Designated as Southside Village, the thoroughfare is anchored by Morton's Market, a gourmet food emporium where you can spend hours browsing cases filled with fancy meats, fresh salads, international cheeses (about 400), and tempting spreads, all of which you may sample. And don't leave without a box of the rosemary-flavored breadsticks. Connected to Morton's on the left as you face the market is the bakery and chocolate shop with its own resident pastry chef, and to the right is Annabelle's, a luxury kitchen and gift boutique with everything you need to set a gracious table and cook a gourmet meal. Around the corner is a locally famous stationery and gift shop where you can order your party or wedding invitations, pick up a greeting card or invest in a full desk ensemble in fine textured leather. It's right next door to an exemplary wine store. And just a block away are design shops, a wonderful Italian import gallery, jewelry shop and other delights for recreational shoppers.
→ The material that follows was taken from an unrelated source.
levels of dangling bonds at Si and SiC under SiO₂, HSE06 was 0.58 eV off on average (28% of the gap). That failed our check, as it did no better between like cases than predicting no change. On Si its +1/0 levels were on average 0.31 eV too low (28%), and its 0/−1 levels 0.13 eV too high (12%). On SiC those of a C adatom over a second-layer C, which may not be the measured centre, were 2.01 eV too high (62%). Against 46 measured levels of main-group defects in bulk crystals, placed in the middle of such stacks' channels, HSE06 gave a value for 43, and was 0.13 eV off on average (7% of the gap). That missed our marks, but beat predicting no change between like cases. Against 24 measured levels of transition metals placed likewise, HSE06 was 0.18 eV off on average (13% of the gap). That passed our check. Against 9 measured levels in insulators, which are less surely assigned, HSE06 gave a value for 7, and was 0.54 eV off on average (8% of the insulator's calculated gap), mostly too low. That missed our marks, but beat predicting no change between like cases. Against 36 measured valence offsets at insulators, HSE06 was 0.73 eV off on average (36% of their size), mostly too low. That missed our marks, but beat predicting no change between like cases. HSE06's isotropic hyperfine couplings were a median of 22% from 9 measured ones. That missed our marks, but beat predicting no change between like cases. No vacancy was annealed. An ionic glass can close up around an ionised one, so charge +2 may reach lower forms, which would raise its levels. In two bulk cells of amorphous IGZO, anneals gained 0.5 to 0.9 eV, though much of that may have been the glass's own ageing."], "members": [{"member": "2.5 Å into the amorphous SiO₂ from interface 1, the upper (110) face of Si under SiO₂ (at O189, which was bonded to two Si)", "note": "A cell of twice the area moves HSE06's energy of charge +2 by +0.63 eV, so the values aren't converged to better than that. In a cell of twice the area, charge +1 relaxed to other bonds, which is part of its change there.", "HSE06": 4.3, "HISS": 4.64, "r²SCAN": 4.51}, {"member": "2.2 Å into the amorphous SiO₂ from interface 2, the first interface of SiO₂ with HfO₂ (at O163, which was bonded to one Hf and one Si)", "HSE06": 6.02, "HISS": 6.43, "r²SCAN": 6.2}], "agreement": {"margin": 0.05, "all methods": {"on_each_member's_sign": {"agree": 2, "disagree": 0}, "on_each_pair's_order": {"agree": 1, "disagree": 0}}, "HISS against HSE06": {"on_each_member's_sign": {"agree": 2, "disagree": 0}, "on_each_pair's_order": {"agree": 1, "disagree": 0}, "mean_difference": 0.375, "mean_absolute_difference_as_percent_of_the_mean_size": 7.3, "mean_absolute_difference_in_changes_between_members_as_percent_of_their_mean_size": 4.1}, "r²SCAN against HSE06": {"on_each_member's_sign": {"agree": 2, "disagree": 0}, "on_each_pair's_order": {"agree": 1, "disagree": 0}, "mean_difference": 0.195, "mean_absolute_difference_as_percent_of_the_mean_size": 3.8, "mean_absolute_difference_in_changes_between_members_as_percent_of_their_mean_size": 1.7}}}]}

Oenophiles will sure want to dip into the Tasting Room, right across the street from Morton's, with flights of wine and a full menu of wine tastings. It's next door to Fred's American Bistro, which frequently organizes wine dinners and is known for its Sunday jazz brunch, pizzas anytime, and upmarket comfort food. The bar is a favorite hangout with Sarasota's young hip professionals. Feel free to slink in wearing your body-hugging best.

Within a few minutes' walk is reliable range of excellent restaurants, from Chutney's, known for Indian and Middle-Eastern favorites, to the stylish new Table, Pacific Rim, and golf-themed Sam Snead's Tavern.


Main Street: Diagonal street spaces have increased Main Street's parking substantially. The municipal lot at Lemon Avenue and State Street is free after five; and there's a parking garage behind the Hollywood 20 and another behind Silver Cricket at Osprey and Ringling Boulevard. One more lot is located on Fruitville Road and Orange Avenue.

Burns Court: You'll need to parallel park along Pineapple Avenue. If those spaces are all taken, you can usually find a spot by roaming the adjacent side streets.

Palm Avenue: Palm Avenue has limited street parking, but a public lot behind Sarasota News and Books at the corner of Palm and Main is free evenings. And there are usually empty spots along nearby Gulf Stream Avenue, right around Ringling Boulevard.

Hillview: Street spaces line Osprey Avenue and Hillview Street, and there are small lots behind and beside Morton's Market.